The film is Naruse's most popular film in Japan, and was in 1995 named the third best film in Japanese film history.
The film follows Yukiko Koda, a woman who has just returned to Japan from French Indochina, where she has been working as a secretary. Yukiko seeks out Kengo, with whom she had an affair in Da Lat during the war. They renew their affair, but Kengo tells Yukiko he is unable to leave his wife. Brightly lit flashbacks of their time in Indochina contrast with the sombre tones of the film's present.
Yasujirō Ozu saw Floating Clouds in 1955, and in his journals called it "a real masterpiece". In 1995, film magazine Kinema Junpo named it the third best Japanese film of all time. It also received 10 votes total in the British Film Institute's 2012 Sight & Sound critics' and directors' polls.
Adrian Martin, editor of on-line film journal Rouge, has remarked upon Naruse's cinema of walking.
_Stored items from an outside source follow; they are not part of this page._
# Values estimated by a neural network for known or invented materials

amorphous Lu<sub>2</sub>O<sub>3</sub>-TiO<sub>2</sub>-Ga<sub>2</sub>O<sub>3</sub>-Nb<sub>2</sub>O<sub>5</sub> (molar ratio 50:27.6:12.9:9.5) / ML-r²SCAN+rVV10 (remark: a learned potential made the glass) / formation energy E<sub>f</sub> -3.4 eV/atom
Hf4Ti4SiGe3 (P4/nmm), neutral Ge vacancy, Ge-rich / ML-DFT (r2SCAN) / ΔE<sub>f</sub> 4.1 eV
Cu<sub>3</sub>Si<sub>2</sub>NbSe<sub>4</sub> (Cm) / ML-hybrid DFT (HSE06) / formation energy from the elements -0.4 eV/atom
ordered In<sub>0.25</sub>Ga<sub>0.75</sub>BO<sub>3</sub> (C2/c) / ML-r²SCAN+rVV10 / predicted E<sub>g</sub> 4.3 eV
ordered GaAs<sub>0.5</sub>P<sub>0.5</sub> (I-42d), phosphorus self-interstitial (P<sub>i</sub>) / ML-hybrid DFT (HSE06) (remark: further charges may be stable) / E(0/+1) - E<sub>VBM</sub> 0.7 eV
MgZn<sub>2</sub>Te<sub>3</sub> (Imm2), nickel replacing zinc (Ni<sub>Zn</sub>) / ML-hybrid DFT (HSE06) (remark: further charges may be stable) / E(0/+1) - E<sub>VBM</sub> 0.0 eV
MgZnS2 (P-4m2), S on Mg's site, in the growth that favours it most / ML-r²SCAN with HSE06 band edges (remark: further charges may be stable) / formation energy (E<sub>F</sub> = E<sub>g</sub>/2) 2.1 eV
amorphous S<sub>54</sub>Ge<sub>23</sub>Te<sub>14</sub>Sb<sub>9</sub> / ML-hybrid DFT (HSE06) (remark: a learned potential made the glass) / predicted energy gap excluding band tails 2.4 eV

Machine-learning estimates for materials that may not exist (not first-principles results):

Hf5Ti7O24 (Pc, monoclinic), one titanium and one hafnium atom with their lattice sites swapped, charge: 0 by ML-r2SCAN -> swap energy ΔE_swap for two nearby atoms -0.05 eV
Ge–Si–Sb–Te glass (6 at.% Ge, 18 at.% Si, 6 at.% Sb and 70 at.% Te) by ML-r2SCAN+rVV10 (remark: a learned potential made the glass) -> material density 4.94 g/cc
HgxZn1−xSe (x = 0.375)–AlxGa1−xSb (x = 0.6875) heterointerface on a (110) InP substrate by ML-HSE06 + SOC (remark: this method failed a lab check) -> conduction band offset (Al0.6875Ga0.3125Sb relative to Hg0.375Zn0.625Se) 0.94 eV
Ti (0001) coating on YF3 (001) by ML-r2SCAN+rVV10 (remark: this method failed a lab check) -> separation work 1.39 J m-2
Na3(CO3)F (R-3c), O vacancy by ML-r2SCAN with HSE06 band edges (remark: further charges may be stable) -> charge-state transition level (0/+1) referenced to the VBM 2.37 eV
Cu3Au (111) coating on Ta2C (01−11) by ML-r2SCAN+rVV10 (remark: this method failed a lab check) -> separation work 3.22 J m-2
(100)-oriented Rb2TlPaTe4 surface (P2/m, monoclinic) by ML-r2SCAN+rVV10 -> surface energy σ 0.26 J m-2
BiScO3/PbHfO3 on Sr0.5Pb0.5Hf0.5Sn0.5O3(001) by an ML model of a dielectric-dependent hybrid + SOC (remark: this method failed a lab check) -> valence band offset (BiScO3 relative to PbHfO3) -0.15 eV
ScFe6Sn3Pt2 (P63/mmc, hexagonal) by ML-r2SCAN+rVV10 -> formation energy -0.22 eV atom⁻¹
CsRbLiFeF6 (F-43m, cubic) by ML-r2SCAN+U -> bulk elastic modulus 43.5 GPa
AgNbO3/K0.5Ag0.5NbO3 on BaZrO3(001) by an ML model of a dielectric-dependent hybrid + SOC (remark: this method failed a lab check) -> valence band offset (AgNbO3 relative to K0.5Ag0.5NbO3) 0.31 eV
CdMoPoO6 (I41/a) by ML-r2SCAN+rVV10 (remark: without LO-TO splitting) -> highest-frequency Γ mode without LO–TO splitting 856 cm⁻¹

ScO in P6₃/mmc by ML-r2SCAN meta-GGA -> reflectance (650 nm) 53.3 %
SrZr₄Pd in P4/mmm by ML-r2SCAN meta-GGA -> reflectance (650 nm) 60.2 %
LaNd2MgAu4 in R-3m by ML-r2SCAN meta-GGA -> reflectance (650 nm) 64.5 %
Ti4CrIr3 in P4/mmm by ML-r2SCAN meta-GGA -> reflectance (650 nm) 55.0 %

# Predictions of a model fitted to DFT for known or invented materials

ML-HSE06 + SOC gives In0.3125Al0.1875Ga0.5N/Al0.0625Ga0.9375N on In0.0625Al0.9375N(10−10) (remark: this method failed a lab check) a conduction band discontinuity ΔE_c (positive if higher in Al₀.₀₆₂₅Ga₀.₉₃₇₅N) of 0.70 eV.
ML-r²SCAN+rVV10 predicts that Ag2HgSiO4 (I-42m) (at 300 K) has an isotopically pure κ_ph of 0.73 W m⁻¹ K⁻¹.
ML-r²SCAN gives dilute-limit Cu incorporation in Mo a dissolution energy from the elemental solute of 1.12 eV.
ML-r²SCAN with HSE06 band edges gives Rh on SiGe(110) (remark: this method failed a lab check) an electron barrier height of 0.77 eV.
ML-r²SCAN+rVV10 gives In₁₃.₅Sn₁₃.₅Zn₉.₆Mg₃.₂O₆₀.₂ glass (remark: a learned potential made the glass) a modulus of elasticity in tension of 114 GPa.
ML-HSE06 + SOC gives GaN/InₓGa₁₋ₓN (x = 0.1875), coherently strained to (0001)-oriented In₀.₁₈₇₅Ga₀.₈₁₂₅N (remark: this method failed a lab check) a valence band discontinuity ΔE_v (positive if higher in GaN) of -0.06 eV.
ML-r²SCAN predicts that the (10-14) surface of Pu2In (P63/mmc) has a surface energy of 0.96 J/m2.
ML-r²SCAN gives HoZrZn₂SnGe (#160) a ρ(300 K) of 33.3 uOhm cm.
# Learned estimates of DFT results for known or invented materials (not calculations)

BaDy2O4 (Pnma); ML-HSE06 (remark: 4f levels left out); estimated lowest direct bandgap 4.81 eV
Estimates from a network trained on simulations for real and hypothetical materials (not simulated directly):

[ML-DFT-r2SCAN] MgCoSn4 in I4/mcm: rms Fermi velocity ⟨v_F²⟩^(1/2) = 5.85 ×10⁵ m/s
[ML-DFT-r2SCAN] Y13Sc3 in Amm2: rms Fermi velocity ⟨v_F²⟩^(1/2) = 2.62 ×10⁵ m/s
[ML-DFT-r2SCAN] Hf6RhGa2 in P-62m: rms Fermi velocity ⟨v_F²⟩^(1/2) = 3.30 ×10⁵ m/s
[ML-DFT-r2SCAN] La3Y2Al6Cu5Pt in P-31m: rms Fermi velocity ⟨v_F²⟩^(1/2) = 3.61 ×10⁵ m/s
[ML-r²SCAN+U] RaCa7Mn5Ti3O23 in P1: rms Fermi velocity ⟨v_F²⟩^(1/2) = 3.80 ×10⁵ m/s
[ML-DFT-r2SCAN] NiRuHf2 in P21/m: rms Fermi velocity ⟨v_F²⟩^(1/2) = 3.63 ×10⁵ m/s
[ML-DFT-r2SCAN] Sc4NiRh2Y in R-3m: rms Fermi velocity ⟨v_F²⟩^(1/2) = 3.49 ×10⁵ m/s
[ML-DFT-r2SCAN] Sr2Cu3Zn5 in Ibam: rms Fermi velocity ⟨v_F²⟩^(1/2) = 5.81 ×10⁵ m/s
[ML-DFT-r2SCAN] Y12NiIr3RuRh3 in C2/m: rms Fermi velocity ⟨v_F²⟩^(1/2) = 3.15 ×10⁵ m/s
[ML-r²SCAN+U] Sr2Ti2Mn6As3O22 in R3m: rms Fermi velocity ⟨v_F²⟩^(1/2) = 1.36 ×10⁵ m/s
[ML-DFT-r2SCAN] MnRh12Ir3 in P4/mmm: rms Fermi velocity ⟨v_F²⟩^(1/2) = 3.63 ×10⁵ m/s
[ML-DFT-r2SCAN] Au2Si3Bi in C2/m: rms Fermi velocity ⟨v_F²⟩^(1/2) = 7.15 ×10⁵ m/s
[ML-DFT-r2SCAN] MgPd6Pt in P4/mmm: rms Fermi velocity ⟨v_F²⟩^(1/2) = 3.16 ×10⁵ m/s
[ML-DFT-r2SCAN] Nb2Ru5AlSi2 in R3m: rms Fermi velocity ⟨v_F²⟩^(1/2) = 3.26 ×10⁵ m/s
[ML-DFT-r2SCAN] Ba3GaO in Cmcm: rms Fermi velocity ⟨v_F²⟩^(1/2) = 2.92 ×10⁵ m/s
[ML-DFT-r2SCAN] MgNi5Al4 in P4/mmm: rms Fermi velocity ⟨v_F²⟩^(1/2) = 6.23 ×10⁵ m/s
[ML-DFT-r2SCAN] Sr4Pd2Tm in Cm: rms Fermi velocity ⟨v_F²⟩^(1/2) = 2.91 ×10⁵ m/s
[ML-DFT-r2SCAN] SnTi2Si2 in P4/mbm: rms Fermi velocity ⟨v_F²⟩^(1/2) = 3.17 ×10⁵ m/s
[ML-DFT-r2SCAN] Y5IrPd4 in P4/mmm: rms Fermi velocity ⟨v_F²⟩^(1/2) = 6.58 ×10⁵ m/s
[ML-DFT-r2SCAN] NdPtGa in Pnma: rms Fermi velocity ⟨v_F²⟩^(1/2) = 4.10 ×10⁵ m/s
[ML-DFT-r2SCAN] Ac4GaSe2S in P2/m: rms Fermi velocity ⟨v_F²⟩^(1/2) = 4.74 ×10⁵ m/s
[ML-DFT-r2SCAN] Hf4MgNiIrS12 in P1: rms Fermi velocity ⟨v_F²⟩^(1/2) = 1.59 ×10⁵ m/s
[ML-DFT-r2SCAN] BaPd2SbAs in I4/mmm: rms Fermi velocity ⟨v_F²⟩^(1/2) = 6.12 ×10⁵ m/s
[ML-DFT-r2SCAN] RuZn2Sn in P63/mmc: rms Fermi velocity ⟨v_F²⟩^(1/2) = 5.53 ×10⁵ m/s
[ML-DFT-r2SCAN] HfMgSi in I4/mmm: rms Fermi velocity ⟨v_F²⟩^(1/2) = 5.69 ×10⁵ m/s
[ML-DFT-r2SCAN] Y2CrPtC in P4/mmm: rms Fermi velocity ⟨v_F²⟩^(1/2) = 4.66 ×10⁵ m/s
[ML-DFT-r2SCAN] LaIn3Ge3 in Fdd2: rms Fermi velocity ⟨v_F²⟩^(1/2) = 4.59 ×10⁵ m/s
[ML-DFT-r2SCAN] Ta5Zn9Pd6 in P63/mmc: rms Fermi velocity ⟨v_F²⟩^(1/2) = 2.85 ×10⁵ m/s
[ML-r²SCAN+rVV10] Cs4Sc6CCl13 in I41/amd: rms Fermi velocity ⟨v_F²⟩^(1/2) = 2.13 ×10⁵ m/s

Bertrand Tavernier, speaking of Naruse's Sound of the Mountain, described how the director minutely describes each journey and that "such comings and goings represent uncertain yet reassuring transitions: they are a way of taking stock, of defining a feeling". So in Floating Clouds, the walks down streets "are journeys of the everyday, where time is measured out of footfalls, – and where even the most melodramatic blow or the most ecstatic moment of pleasure cannot truly take the characters out of the unromantic, unsentimental forward progression of their existences."